The Coast Guard said Tuesday that about 7,000 gallons of crude oil were unaccounted for aboard a leaking barge that had rammed a railroad bridge near Vicksburg, Miss. on the Mississippi River, which remained closed for a third day as crews slowly pumped out oil.
Petty Officer 3rd Class Jonathan Lally said it’s not clear that all of the 7,000 gallons leaked into the river since the collision early Sunday. Some of it, he said, could have seeped into void spaces inside the barge.
Lally said a plan to pump oil from the stricken barge onto another barge – a process known as lightering – had been approved but it was unclear how long that would take or when the river might reopen to vessels. He said the other barge was in route.
Environmental impact, Lally said, has been minimal because a boom is containing the leak around the barge and the leak is slow.
On Tuesday, tugs were pinning the ruptured barge to the bank on the Louisiana side of the river, A few workers could be seen walking on top of the stricken barge.
An orange boom bobbed in the water just downstream and another boom was set up as a second line of defense to keep the oil from spreading.

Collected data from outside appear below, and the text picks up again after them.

Surrogate-model predictions

crystal; functional; remark; work of separation [J/m²]
Pnma Ni2Ge(100) on P-421c Pd4S(001); estimated r2SCAN+rVV10; -; 3.64
TiGa3(001)/Sr2NBr(10-11); estimated r2SCAN+rVV10; this method failed a lab check: work of separation; 0.7
TiSi(110)/ScPt3(100); estimated r2SCAN+rVV10; -; 3.94
AlF3(01-12)/K2PtCl6(100); estimated r2SCAN+rVV10; -; 0.2
NaBr(100)/PbCl2(100); estimated r2SCAN+rVV10; -; 0.19
P-4m2 AlInAs2(100) [zincblende (110)] on I4/mcm SrS2(001); estimated r2SCAN+rVV10; -; 1.44
PaIr3(111)/Cu(111); estimated r2SCAN+rVV10; -; 3.62
I41/amd YSi2(101) on Fddd RuAl2(101); estimated r2SCAN+rVV10; this method failed a lab check: work of separation; 2.46
N-terminated Ta2N(−12−11) (ε-Fe2N structure)/Ce(001) interface; estimated r2SCAN+rVV10; this method has passed no lab check, and failed one on pairs that react; 2.98
BiOCl(001)/AlGaN2(100) [wurtzite (11-20)]; estimated r2SCAN+rVV10; -; 0.38
LaPt2(110)/NbTe4(110); estimated r2SCAN+rVV10; -; 1.82
Ag(111)/Ta2Si(112); estimated r2SCAN+rVV10; -; 2.65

Machine-learning estimates, not calculations

F-43m ScNiSb(110) on P42/mnm MgF2(110) by surrogate r2SCAN+rVV10 => work of separation 0.52 J/m²
Fm-3m Rh(111) on Fm-3m NdTe(100) by surrogate r2SCAN+rVV10 => work of separation 2.72 J/m²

Machine-learning estimates, not calculations

C2/m CoGe(001) on P63/mmc Ti2InN(0001) / ML-estimated r2SCAN+rVV10 / work of separation 4.42 J/m²
P42/mnm RuO2(100) on Pnnm RuSb2(110) / ML-estimated r2SCAN+rVV10 (remark: this method failed a lab check: work of separation) / work of separation 1.9 J/m²
ZrTe(10-10) grown on Pt(111) / ML-estimated r2SCAN+rVV10 / work of separation 1.76 J/m²
CaAg(010) grown on SrIn2P2(0001) / ML-estimated r2SCAN+rVV10 (remark: this method failed a lab check: work of separation) / work of separation 1.69 J/m²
Estimates for ideal, clean interfaces

Formula & Theory & Ideal work of separation (W$_{sep}$) [J/m^2] \\
\hline
ScAs(100) on a HfB$_2$(11-20) substrate & ML-predicted r²SCAN+rVV10 & 2.26 \\
tetragonal HfO$_2$(001) on an Er$_2$O$_2$Se(01-11) substrate & ML-predicted r²SCAN+rVV10 & 1.06 \\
Estimates only: a machine-learned model predicted what each named method would give, and no value below is a calculation or measurement. Some random noise has been added.

Entry for substitutional bismuth on the Ge site at the plane of contact between Ag3Sn and germanium(100) (remark: an idealized interface): ML-estimated r2SCAN segregation energy per atom (most stable interface position minus a position inside the semiconductor) = about -1.4 eV.
ML-estimated r2SCAN segregation energy (negative when the best interface site is more stable than a site inside the semiconductor) for interstitial manganese at the buried interface of zirconium carbide (rock salt)-covered silicon(110) (remark: an idealized interface): about -1.7 eV.
Modelling interstitial silver where zirconium monogermanide (FeB type) meets SiGe(100) (remark: an idealized interface) with ML-estimated r2SCAN, one finds that the dopant segregation energy (best interface site relative to the semiconductor interior, negative if the interface is preferred) is -1.98 eV.
The ML-estimated r2SCAN functional places the dopant segregation energy (best interface site relative to the semiconductor interior, negative if the interface is preferred) for an extra molybdenum atom between lattice sites at the interface that silicon(100) forms with a-Hf0.5Zr0.5O1.45N0.36 (remark: an idealized interface; a learned potential made the glass) at -0.4 eV.
The minimum segregation energy (interface minus semiconductor interior, at the most favourable site) obtained with ML-estimated r2SCAN for interstitial silver at the gadolinium monosilicide (FeB type)/silicon(110) interface (remark: an idealized interface) is -3.12 eV.
Estimated bulk-to-interface segregation energy for the Cl_i defect at the boundary between silicon(111) and a film of tungsten diboride (remark: an idealized interface) (ML-estimated r2SCAN): about -2.6 eV.
For an interstitial silver atom sitting between the IrGe film and the silicon(111) surface (remark: an idealized interface), the ML-estimated r2SCAN segregation energy per dopant atom is -2.7 eV.
If ML-estimated r2SCAN is used for the silver interstitial at an interface site in the nickel monoboride/silicon(100) stack (remark: an idealized interface), the resulting segregation energy (dopant energy at the best interface site minus that inside the semiconductor) is -2.7 eV.
Here the dopant segregation energy (best interface site relative to the semiconductor interior, negative if the interface is preferred) for an extra copper atom between lattice sites at the junction of palladium monotelluride and SiGe(100) (remark: an idealized interface) is given by ML-estimated r2SCAN as -1.7 eV.
Going by ML-estimated r2SCAN, the dopant segregation energy for aluminum on the Si sublattice in the interfacial region of a-Al2Mg2O5/silicon(100) (remark: an idealized interface; a learned potential made the glass) should be -1.3 eV.
Within the ML-estimated r2SCAN approximation, the interfacial dopant segregation energy for the manganese interstitial sitting between the bismuth film and the silicon(111) surface (remark: an idealized interface) takes the value -0.76 eV.
The ML-estimated r2SCAN value of the minimum segregation energy (interface minus semiconductor interior, at the most favourable site) for zinc substituting for Si placed at the Ni3Sn4-on-silicon(100) interface (remark: an idealized interface) is about -1.6 eV.
The table lists the ML-estimated r2SCAN interface segregation energy (referenced to the dopant inside the semiconductor, negative if the best interface site attracts it) for substitutional antimony sitting between the Ca5Ge3 (relaxed from COD 1525750) film and the silicon(100) surface (remark: an idealized interface) as about -1.3 eV.
Machine-learning estimates, not calculations

{"compound": "zinc-blende SiGe", "space_group": "F-43m", "system": "Ba on Si's site next to interstitial H, an ordered alloy", "method": "ML-predicted HSE06", "remark": "shallow levels aren't counted", "acceptor level (−1/0) above Ev [eV]": 0.47}
{"compound": "wurtzite BeO", "space_group": "P63mc, hexagonal", "system": "Cl–Li defect pair (Cl_i–Li_Be)", "method": "ML-predicted HSE06", "remark": "shallow levels aren't counted", "acceptor level (−1/0) above Ev [eV]": 5.8}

Estimated by a model fitted to DFT

According to estimated HSE06, the nearest-neighbour pair of the Hf-on-Zr substitution and a vacant Si site in zircon, ZrSiO4 has a binding energy when E_F lies at the valence band's top of 0.8 eV.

Estimates for ideal, clean interfaces

| crystal | functional | remark | ideal work of separation [J/m^2] |
|---|---|---|---|
| ZnTiO3 (0001) covered by Al (001) | ML-predicted r2SCAN+rVV10 | this method failed a lab check: a work of adhesion's change between two substrates | 1.1 |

Machine-learning estimates, not calculations

{"compound": "film of hexagonal YCu5(10-10) on orthorhombic ZrPtGe(100)", "method": "ML-estimated r2SCAN+rVV10", "work of separation [J/m²]": 3.25}
{"compound": "P63/mmc Ti2GaC(10-10) on P6222 CrSi2(10-10)", "method": "ML-estimated r2SCAN+rVV10", "remark": "this method failed a lab check: work of separation", "work of separation [J/m²]": 3.77}
{"compound": "P6422 TaSi2(0001) on P63/mmc MoSe2(0001)", "method": "ML-estimated r2SCAN+rVV10", "remark": "this method failed a lab check: work of separation", "work of separation [J/m²]": 0.7}
{"compound": "film of hexagonal VP(10-10) on cubic TaN(100)", "method": "ML-estimated r2SCAN+rVV10", "work of separation [J/m²]": 2.34}
{"compound": "film of orthorhombic YGe3(010) on tetragonal Ta2B(001)", "method": "ML-estimated r2SCAN+rVV10", "work of separation [J/m²]": 4.33}
{"compound": "film of tetragonal Y2BiO2(001) on cubic SnF3(100)", "method": "ML-estimated r2SCAN+rVV10", "remark": "this method failed a lab check: work of separation", "work of separation [J/m²]": 3.35}
{"compound": "film of AlB2-type YSi2(10-11) on cubic RuAl(100)", "method": "ML-estimated r2SCAN+rVV10", "work of separation [J/m²]": 5.49}
{"compound": "film of antiperovskite Ti3InN(100) on tetragonal BaTe3(001)", "method": "ML-estimated r2SCAN+rVV10", "remark": "this method failed a lab check: work of separation", "work of separation [J/m²]": 2.41}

Estimates for ideal, clean interfaces

With estimated r2SCAN+rVV10, we obtain for a film of tetragonal dititanium nitride (111) on tetragonal zinc gallium selenide (100) (remark: this method failed a lab check: work of separation) a work of separation of 2.01 J/m². Calculations on a film of orthorhombic silver thiophosphate (010) on tetragonal copper gallium diselenide (101) with estimated r2SCAN+rVV10 yield a work of separation of 0.36 J/m².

The economic impact is another matter.
At least 54 vessels, including towboats and barges, were idled Tuesday on the closed 16-mile stretch of one of the nation’s vital commerce routes.
Vessel traffic tends to be less in January than during peak harvest season, when grain from the U.S. heartland is shipped south to be loaded onto massive ships near New Orleans.

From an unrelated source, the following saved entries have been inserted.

Machine-learning estimates, not calculations

* TiN(001) on CaMoO4(112) (scheelite structure): surrogate r²SCAN+rVV10 (remark: this method failed a lab check: a work of adhesion's change between two substrates) interfacial cleavage energy 0.83 J m⁻²
* cubic HfC (100)/orthorhombic Ag₂GeO₃ (001) interface: surrogate r²SCAN+rVV10 (remark: this method failed a lab check: work of separation) work of separation (WoS) 2.06 J m⁻²
* rock-salt NbN (100)/rhombohedral KLaS₂ (0001) interface: surrogate r²SCAN+rVV10 (remark: this method failed a lab check: work of separation) work of separation (WoS) 0.27 J m⁻²
* cubic PtSn₂ (111)/hexagonal CdS (0001)B interface: surrogate r²SCAN+rVV10 (remark: this method failed a lab check: work of separation) work of separation (WoS) 0.82 J m⁻²
* hexagonal MnSb (10-10)/cubic RbH (110) interface: surrogate r²SCAN+rVV10 (remark: this method failed a lab check: work of separation) work of separation (WoS) 0.77 J m⁻²
* body-centered tetragonal Pa (110)/cubic SrMg (110) interface: surrogate r²SCAN+rVV10 work of separation (WoS) 1.79 J m⁻²
* orthorhombic Ag₃Sn (021)/orthorhombic Pd₂B (010) interface: surrogate r²SCAN+rVV10 work of separation (WoS) 2.56 J m⁻²
* trigonal Sb₂Te (0001)/cubic Mg₂Ge (111) interface: surrogate r²SCAN+rVV10 (remark: this method failed a lab check: work of separation) work of separation (WoS) 0.72 J m⁻²
* orthorhombic BaCu₂S₂ (001)/orthorhombic CaCl₂ (110) interface: surrogate r²SCAN+rVV10 work of separation (WoS) 0.84 J m⁻²
* orthorhombic Y₃Ge₄ (001)/hexagonal NbSe₂ (0001) interface: surrogate r²SCAN+rVV10 work of separation (WoS) 1.46 J m⁻²
* B2 NdZn (111)/tetragonal FePt (001) interface: surrogate r²SCAN+rVV10 work of separation (WoS) 3.73 J m⁻²
* hexagonal WN (10-10)/orthorhombic Bi₂TeO₅ (100) interface: surrogate r²SCAN+rVV10 (remark: this method failed a lab check: work of separation) work of separation (WoS) 0.7 J m⁻²
* cubic Laves phase YRh₂ (100)/cubic YIr₂ (100) interface: surrogate r²SCAN+rVV10 work of separation (WoS) 5.02 J m⁻²
* tetragonal TiAl₃ (001)/cubic ZnS (100) interface: surrogate r²SCAN+rVV10 (remark: this method failed a lab check: work of separation) work of separation (WoS) 2.11 J m⁻²
* I4/mmm Bi2O2Te(101) on P-3m1 Nd2O3(0001): surrogate r²SCAN+rVV10 work of separation (WoS) 0.54 J m⁻²
* monoclinic MoO₂ (010)/face-centered cubic Au (100) interface: surrogate r²SCAN+rVV10 work of separation (WoS) 0.65 J m⁻²
* body-centered cubic Mo (100)/trigonal Ge₂Sb₂Te₅ (0001) interface: surrogate r²SCAN+rVV10 (remark: this method failed a lab check: work of separation) work of separation (WoS) 2.69 J m⁻²
* tetragonal Y₂BiO₂ (101)/C49 ZrSi₂ (001) interface: surrogate r²SCAN+rVV10 work of separation (WoS) 1.29 J m⁻²
* Be(0001) on WB(110) (α-MoB structure): surrogate r²SCAN+rVV10 (remark: this method has passed no lab check, and failed one on pairs that react) interfacial cleavage energy 3.22 J m⁻²
* rhombohedral RbLaSe₂ (10-14)/skutterudite CoSb₃ (110) interface: surrogate r²SCAN+rVV10 work of separation (WoS) 0.77 J m⁻²
* orthorhombic ScAlN₂ (100) [wurtzite (11-20)]/monoclinic HfZrO₄ (10-2) [ferroelectric hafnia (210)] interface: surrogate r²SCAN+rVV10 work of separation (WoS) 2.04 J m⁻²
* orthorhombic GdScO₃ (100)/orthorhombic LaRhO₃ (001) interface: surrogate r²SCAN+rVV10 work of separation (WoS) 3.04 J m⁻²
* cubic NiAl (110)/orthorhombic HfSi₂ (010) interface: surrogate r²SCAN+rVV10 work of separation (WoS) 3.3 J m⁻²
* R-3m HgIn(10-14) on Fm-3m ZrO2(111): surrogate r²SCAN+rVV10 (remark: this method failed a lab check: work of separation) work of separation (WoS) 0.58 J m⁻²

“The Coast Guard advised our hazardous materials unit that the river would be closed indefinitely to all traffic,” Lt. Julie Lewis of the Louisiana State Police said.

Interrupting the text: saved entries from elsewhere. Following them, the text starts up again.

Throughout this document, values are a machine-learned model's estimates of what the named functional would produce, not calculations or measurements. Some random noise has been added.

Question: For the indium–fluorine complex (InGe–FGe) in diamond-cubic germanium, what is the binding energy (positive if they attract) (between neutral defects) in estimated HSE06? Answer: 1.64 eV.
We consider the Ba (110)/TiN (110) (rock salt type) stack with 1.33 ML of P between the layers (remark: not checked against measurements), for which the estimated r2SCAN relaxed separation work is about 0.99 J m-2.
The estimated HSE06 number for the pair binding energy for neutral defects (positive = bound) of La on Si's site next to interstitial Nb in zinc-blende SiGe (F-43m, an ordered alloy) is 2.21 eV.
Density functional theory with estimated HSE06 puts the Eb for neutral defects (isolated defects minus complex) for the Ge_{Si}-Naᵢ associate in Si-I at 0.7 eV.
For reference, the estimated r2SCAN+rVV10 relaxed work of separation (impurity left on the energetically preferred surface) for NiAl (110) on TaN (11-20) (ε-TaN structure) with 0.56 ML of Zr trapped beneath the film (remark: this method has passed no lab check, and failed one on pairs that react) is 3.7 J m-2.
Checked the estimated HSE06 binding energy (positive if they attract) (between neutral defects) for the Li–Ta complex (Li_Si–Ta_Si) in Si-I and got about 3.3 eV.
[estimated r2SCAN] The interfacial work of separation (both surfaces relaxed, impurity retained by the one that binds it more strongly) for Ir (111) on ZnO (10-10) (wurtzite type) with N at a dose of 1.2e15 cm^-2 where the two meet (remark: not checked against measurements) is 0.3 J m-2.
Going by estimated HSE06, the pairing energy for neutral defects (positive = bound) for a Pd-for-La substitution adjacent to a Se-for-O substitution in rhombohedral perovskite LaAlO3 should be about 1.7 eV.
The estimated r2SCAN result for the relaxed work of separation (impurity left on the energetically preferred surface) of an overlayer of Sb (0001) on Sc2O3 (110) (bixbyite type) with C at 7.3 atoms per nm² at the buried interface (remark: not checked against measurements) is 0.15 J m-2.
The estimated r2SCAN prediction for the work of adhesion (energy per area to part the interface into relaxed surfaces, leaving the impurity where the energy is lower) of MgAl2O4 (001) (spinel type) coated with Sc (0001), with H impurities at 1.3e15 cm⁻² at the boundary (remark: not checked against measurements) is 0.7 J m-2.
Modelling interstitial H next to interstitial Ta in rutile TiO2 (P42/mnm) with estimated HSE06, one finds that the Eb for neutral defects (energy cost of separating the pair) is -0.3 eV.
Note that the estimated r2SCAN segregation energy per dopant atom for Pt at an interstitial site at the boundary between Si (110) and a film of YZn (remark: an idealized interface) is -2.45 eV.
For the Ti_W substitutional defect immediately neighbouring the V_Se defect in 1L WSe2, we find the estimated HSE06 pairing energy (isolated neutral defects minus neutral pair, positive if bound) to be about 1.05 eV.
Here the binding energy (positive if they attract) (between neutral defects) for a nearest-neighbor Zn$_{\mathrm{Si}}$–Mn$_{\mathrm{Ge}}$ pair in zinc-blende Si$_{0.5}$Ge$_{0.5}$ (an ordered alloy) is given by estimated HSE06 as 0.6 eV.
As for diamond cubic Si (Fd-3m) containing an interstitial W atom attached to the S3V complex, the incremental binding energy (separate cluster and interstitial minus the combined complex, all neutral) with estimated HSE06 comes out at about 1.4 eV.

About 168.4 million tons of cargo a year moves along the Mississippi River between Baton Rouge, La., and the mouth of the Ohio River, carried by nearly 22,300 cargo ships and 162,700 barges, according to the Army Corps of Engineers. About 3.6 million tons of cargo is handled annually by the port of Vicksburg.
When low water threatened to close the river earlier this month, the tow industry trade group American Waterways Operators estimated that 7.2 million tons of commodities worth $2.8 billion might be sidelined over the last three weeks of January.
Salt destined for northern roads is moving upriver in January, said spokeswoman Ann McCulloch. “We’re still moving corn, soybeans and grain, but also coal and petroleum, stone, sand and gravel,” she said Tuesday.
Barges carry 20 percent of the nation’s coal and more than 60 percent of its grain exports, according to the group.
Crews have been working around the clock to contain and remove oil since the barge, owned by Corpus Christi, Texas-based Third Coast Towing LLC, struck a railroad bridge and began leaking early Sunday. The company has refused to comment on the incident.
Severe weather is expected to sweep through the area late Tuesday and on Wednesday could shut down operations for a time, authorities said.